*Task description*
Copy every line below that has the word "gives" in it.

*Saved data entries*
-*-

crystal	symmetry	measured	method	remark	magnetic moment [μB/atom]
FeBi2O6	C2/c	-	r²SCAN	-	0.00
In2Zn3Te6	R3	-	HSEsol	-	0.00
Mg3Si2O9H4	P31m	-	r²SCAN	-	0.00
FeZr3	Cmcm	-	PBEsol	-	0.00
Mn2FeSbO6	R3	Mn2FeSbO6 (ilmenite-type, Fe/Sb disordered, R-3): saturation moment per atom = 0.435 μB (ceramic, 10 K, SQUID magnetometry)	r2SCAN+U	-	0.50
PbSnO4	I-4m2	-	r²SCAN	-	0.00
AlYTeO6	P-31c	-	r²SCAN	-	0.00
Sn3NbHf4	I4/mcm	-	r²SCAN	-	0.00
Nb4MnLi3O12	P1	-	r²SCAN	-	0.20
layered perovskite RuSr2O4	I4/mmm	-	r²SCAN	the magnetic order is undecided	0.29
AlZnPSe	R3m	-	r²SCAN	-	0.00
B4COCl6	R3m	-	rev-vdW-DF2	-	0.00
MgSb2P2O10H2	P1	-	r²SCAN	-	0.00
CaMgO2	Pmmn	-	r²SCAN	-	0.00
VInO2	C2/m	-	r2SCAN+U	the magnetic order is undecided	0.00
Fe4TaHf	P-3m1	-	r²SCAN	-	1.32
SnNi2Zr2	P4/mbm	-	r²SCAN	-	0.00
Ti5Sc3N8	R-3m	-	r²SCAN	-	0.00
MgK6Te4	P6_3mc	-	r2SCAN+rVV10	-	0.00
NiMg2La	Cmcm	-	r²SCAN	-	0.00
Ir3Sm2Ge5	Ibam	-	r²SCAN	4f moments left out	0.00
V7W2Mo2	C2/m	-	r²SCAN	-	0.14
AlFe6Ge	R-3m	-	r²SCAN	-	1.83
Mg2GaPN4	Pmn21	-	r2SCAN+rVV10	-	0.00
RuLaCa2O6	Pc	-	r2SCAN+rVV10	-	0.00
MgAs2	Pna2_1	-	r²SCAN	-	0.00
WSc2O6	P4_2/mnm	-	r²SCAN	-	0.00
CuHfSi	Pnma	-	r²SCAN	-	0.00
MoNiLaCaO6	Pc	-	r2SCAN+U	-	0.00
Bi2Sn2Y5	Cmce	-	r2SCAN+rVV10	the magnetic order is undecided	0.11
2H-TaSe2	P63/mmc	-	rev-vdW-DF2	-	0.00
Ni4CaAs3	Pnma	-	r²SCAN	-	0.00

-*-

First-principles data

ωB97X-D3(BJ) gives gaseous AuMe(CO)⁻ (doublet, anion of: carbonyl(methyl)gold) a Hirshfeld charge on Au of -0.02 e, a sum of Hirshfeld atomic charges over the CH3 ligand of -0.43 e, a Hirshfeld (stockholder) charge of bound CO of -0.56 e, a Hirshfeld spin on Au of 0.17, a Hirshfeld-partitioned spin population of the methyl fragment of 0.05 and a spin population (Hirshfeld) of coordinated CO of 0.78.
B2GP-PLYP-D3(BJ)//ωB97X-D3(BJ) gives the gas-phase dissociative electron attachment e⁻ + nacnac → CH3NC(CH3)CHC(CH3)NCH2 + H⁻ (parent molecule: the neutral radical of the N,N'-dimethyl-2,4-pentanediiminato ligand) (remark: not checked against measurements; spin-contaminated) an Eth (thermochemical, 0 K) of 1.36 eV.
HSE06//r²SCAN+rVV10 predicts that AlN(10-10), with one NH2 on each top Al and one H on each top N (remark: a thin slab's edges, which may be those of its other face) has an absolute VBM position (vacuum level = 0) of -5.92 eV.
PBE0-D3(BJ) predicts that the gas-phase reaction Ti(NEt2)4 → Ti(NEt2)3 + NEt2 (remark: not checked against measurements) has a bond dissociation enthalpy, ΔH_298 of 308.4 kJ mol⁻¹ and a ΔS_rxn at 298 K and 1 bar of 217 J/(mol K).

-*-

*Exercise answer*
ωB97X-D3(BJ) gives gaseous AuMe(CO)⁻ (doublet, anion of: carbonyl(methyl)gold) a Hirshfeld charge on Au of -0.02 e, a sum of Hirshfeld atomic charges over the CH3 ligand of -0.43 e, a Hirshfeld (stockholder) charge of bound CO of -0.56 e, a Hirshfeld spin on Au of 0.17, a Hirshfeld-partitioned spin population of the methyl fragment of 0.05 and a spin population (Hirshfeld) of coordinated CO of 0.78.
B2GP-PLYP-D3(BJ)//ωB97X-D3(BJ) gives the gas-phase dissociative electron attachment e⁻ + nacnac → CH3NC(CH3)CHC(CH3)NCH2 + H⁻ (parent molecule: the neutral radical of the N,N'-dimethyl-2,4-pentanediiminato ligand) (remark: not checked against measurements; spin-contaminated) an Eth (thermochemical, 0 K) of 1.36 eV.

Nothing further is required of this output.